Dear friends of piano music,

in Heidelberg every stone breathes history. I love walking through the streets and reading the plaques on so many houses as I pass by, on which it is written which historical greats of science and art lived and worked here. But I miss a sign like this on a house, and it took me a long time to even find it - it's only a few streets away and I walked past it innumerable times unsuspecting. It is the house in which Louise Héritte-Viardot lived from 1904 until her death in 1918. Yes, I have to admit that I didn't know her until recently, or at least I didn't see her for what she thought of herself as: as a composer. Even during her lifetime she was unable to assert herself, was perhaps too much overshadowed by her famous parents, but above all she was too much ahead of her time. A woman, born in 1841, who insists on being regarded as a composer and taken seriously. Vain.

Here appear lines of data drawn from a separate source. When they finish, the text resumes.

Simulation summary

| compound | space group | case | theory | softest optical mode frequency at q = 0 (negative if unstable) [cm-1] |
|---|---|---|---|---|
| MgBeGe₂P₄ | I4̄ | -2% biaxial strain parallel to (110) | DFT (PBEsol) | 102.1 |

According to r2SCAN meta-GGA, a Zn atom (bonded to 4 O; 2.74 Å from the defect) at an O vacancy (charge +2; the missing O was bonded to 1 In, 1 Ga and 2 Zn; nearest metals Ga at 2.2 Å, In at 2.4 Å, Zn at 2.7 Å, Zn at 2.9 Å and Ga at 3.3 Å) in a-InGaZnO₄ (cooling rate 270 K/ps) (remark: such values missed their lab check; a learned potential made the glass) has a C_Q (e²qQ/h) of ⁶⁷Zn of -30.3 MHz and an EFG asymmetry parameter η of 0.81.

trigonal ordered Si0.5Ge0.5 (P-3m1, #164), -4.5% [0001] uniaxial strain, lateral dimensions fixed / B3LYP / calculated smallest direct gap: 1.247 eV
AgFe11O17 (Cm) / PBE+U / formation energy: -1.58 eV per atom
trigonal In2AlAs3 (P3m1, #156) / PET-OMat-S (machine-learned potential) / volume: 27.5 Å³ per atom
orthorhombic PdPtSn8 (C222, #21), -1.5% uniaxial strain parallel to [100] / GGA-PBEsol / density of states within about 0.2 eV of the Fermi level: 0.363 states/eV per atom / energy relative to the unstrained cell: 1.716 meV/atom / uniaxial stress, positive in tension: -1.489 GPa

Computed values

DFT (r2SCAN) predicts that ZnCaSrF$_6$ (Cmc2$_1$) has an enthalpy of formation of -3.67 eV atom⁻¹. DFT (r2SCAN) predicts that Zn$_6$Cd$_4$Ba$_5$O$_{15}$ (C2/m) has a hydrogenic donor ionization energy E$_D$ of 8.97 meV, a donor Bohr radius of 32.5 Å and an effective static dielectric constant seen by a point charge of 24.7. r²SCAN+rVV10 predicts that MgO$_2$H$_2$ (R$\bar{3}$m) has an atomic volume of 8.2 Å3/atom. In experiments on MgO2H2 (P-3m1), the volume is 8.20 Å³/atom (diffraction). DFT (r2SCAN) predicts that a (10$\bar{1}$2)-oriented PbCuTm surface (P6$_3$mc) (remark: on the Cu side of (10−12), nearest to Cu) has a DFT-r2SCAN energy of side-by-side CH$_4$ dissociation products of -1.05 eV. DFT (PBE) predicts that a (130)-oriented Zn$_2$CuTe$_3$ surface (Cmc2$_1$) has a work function φ of 5.25 eV. DFT (PBEsol) gives Au$_2$PdLu (P4/mmm) an enthalpy of formation of -0.69 eV atom⁻¹. a fit to the RPA's screening (on r²SCAN's bands) predicts that CdZnSeS (R3m) has an inverse range of the dielectric screening of 1.23 Å⁻¹. hybrid DFT (HSE06) predicts that TlTcO4Cl2 (I-4) has a calculated electronic band gap of 3.45 eV.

Calculated properties

## a-InGaZnO4 at a low density of 5.53 g/cm³, Zn atom (bonded to 5 O at 1.90 to 2.18 Å), quenched, defect-free, sample ID 6
LAK on r²SCAN geometries results
remark: such values missed their lab check; a learned potential made the glass
quadrupole coupling C_Q of ⁶⁷Zn: -10.7 MHz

She earns her living as a singer as long as she is able to do so for health reasons, then as a singing teacher. Where is her estate? Three string quartets have survived, little more. She must have composed all her life. I think the loss is heavy. Again and again I have to suppress the impulse to run over to her house in Zähringer Street, to ring the doorbell, in the hope that no one has tidied the attic for a very, very long time ... to find one of the legendary chests there of music history, dusty, unnoticed for decades, and in it the manuscripts of Louise, all this wonderful music that she lived for and that no one ever wanted to hear. Oh, how terrible this world is, full of heartless ignoramuses, and what a senseless waste of so much spirit and beauty - a life's work for the bin. Dear musicologists of this world, have you really searched thoroughly everywhere? Maybe she destroyed everything herself, out of desperation, maybe it was destroyed otherwise. Nevertheless, I would like to keep a little hope that the estate of Louise Héritte-Viardot will be found, maybe even here, in Heidelberg. Until then I will often walk past her house, see the houses and trees that she saw then, because every stone here breathes history. Dear Louise, you were a great composer and you were right to believe in yourself.